Summary of Chapter I

 Two years later on his way back to Sweet Water for the summer, Niel meets Ivy Peters on the train. They sit together, and Niel finds out that Ivy is renting the Forrester meadow, which he has drained and is farming. He says the Forresters could not get along without his help. He seems to gloat over their fall: “The Forresters have come down in the world like the rest” (p. 111). Ivy says the Captain is only “half there” and that Mrs. Forrester takes good care of him, though she drinks too much.

 

Niel thinks about what Ivy said.
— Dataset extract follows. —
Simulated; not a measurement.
{"formula": "AgCu2Se3", "space_group": "Cc", "property": "electric field gradients and quadrupole couplings", "method": {"name": "r²SCAN", "program": "dft", "known_error": "In our tests on 74 crystals, 83 quadrupole couplings of various elements lay typically 10% from the measured ones, and within 25% four times in five, though small ones can be far off."}, "caution": "Some of these results are doubtful; see the notes after them.", "values": {"sites": null}, "structure": {"cell": {"a": 6.844, "b": 12.017, "c": 6.747, "beta": 109.38}, "sites": [["Ag", "4a", 0, 0.0822, 0], ["Cu", "4a", 0.0048, 0.2525, 0.524], ["Cu", "4a", 0.0058, 0.4176, 0.0203], ["Se", "4a", 0.0998, 0.4173, 0.3883], ["Se", "4a", 0.1419, 0.2646, 0.8909], ["Se", "4a", 0.1448, 0.1001, 0.4042]], "relaxed_in": "r²SCAN", "starting_structure": "a calculated one from the Alexandria database"}, "ground_state": {"method": "r²SCAN", "program": "dft", "energy_above_hull_meV_per_atom": 65, "magnetic_order": "none"}, "notes_on_the_results": {"notes": ["The gradients are for atoms at rest. Vzz is the tensor's principal value of largest size, in 10²¹ V/m², and η its asymmetry. C_Q is the size of eQVzz/h, for ⁶³Cu, which has spin 3/2 and Q = −220 mb (Stone, IAEA, INDC(NDS)-0833, 2021). A site's number counts its element's sites in the structure's order. None is given as a value, since a gradient at Cu didn't settle.", "The gradient at Cu1 didn't settle, since its Vzz of about +0.52 changes by 0.14 on a coarser mesh of k-points.", "At Cu2, Vzz = +1.12 at 14° to its shortest bond (to Se) and η = 0.54, so ⁶³Cu has C_Q = 5.98 MHz and its NQR line at 3.13 MHz. A coarser mesh of k-points changes it by 11%.", "By Löwdin's projections, Cu2's d orbitals hold 9.61 electrons, and dxy + dx²−y² − (dxz + dyz)/2 − dz² is 0.00, with z along the axis of Vzz. These counts move charge from anions to cations, so they compare only between sites with like neighbours, and to about 0.03 electron. A positive imbalance makes Vzz more positive, but uneven p orbitals, which aren't counted, often outweigh it.", "Vzz at other sites: Ag +3.16, Se1 −3.99, Se2 −3.92, Se3 +5.91 (with η = 0.90, so of unsure sign).", "At another element's site that isn't called unsure, a coarser mesh of k-points may change the gradient by up to a quarter, or by 0.04 × 10²¹ V/m² where it is small."]}, "run_times": {"this_property": ["r²SCAN single point with electric field gradients, 2 runs (12 atoms): 33 s (768 k-points) and 36 s (360 k-points) on 16 vCPUs.", "r²SCAN single point (12 atoms, 360 k-points): 27 s on 16 vCPUs (AMD EPYC).", "Together these used 26 vCPU-minutes."]}}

They have hated each other since childhood because they stand for different things. “The Old West had been settled by dreamers, great-hearted adventurers . . . a courteous brotherhood” (p. 112), and now the Ivy Peters’s have taken over.

Commentary on Chapter I

 This is a key analysis of the meaning of the story, especially from Niel’s point of view. The Captain had said that the secret of success was to dream something into existence, and that is what he and his generation of pioneers had done. Now, the people who follow are like parasites and vultures:  They “had never dared anything” and they are the ones who destroy the dream. They “root out the great brooding spirit of freedom, the generous, easy life . . . the space, the colour, the princely carelessness of the pioneer” (pp. 112-13). Cather believed there were cycles of civilization and that the earlier generations have a chance to use their ideals and creativity more than the ones who follow. The latecomers, far from appreciating what has been achieved, like Niel does, try to live off the dreams of others. Ivy is clever but spends his whole effort trying to tear down what the Captain has built. This is his way of feeling important and as good as they are. By draining the marsh, he “had asserted his power over the people who had loved those unproductive meadows for their idleness and silvery beauty” (p. 112).

 

The imitators and power mongers do not recognize or understand beauty, nor do they understand the fineness of feeling the Forresters represent. The bank directors watched the Captain strip himself for honor. Ivy drains the marsh not because he needs the money but to destroy the intangible legacy of graciousness that the Forresters represent. The modern sensibility is materialistic, based on power. The Captain is on one side of the spectrum, and Ivy Peters is on the other, and Marian Forrester is trapped between the two ethics as a sort of tragic figure.

 

The characters judge themselves through their response to the land. Niel and the Captain love the land for itself and try to preserve it because its beauty nourishes their spirits. Marian also loves the wildness of nature, but she does not defend it and gives in to the new ways.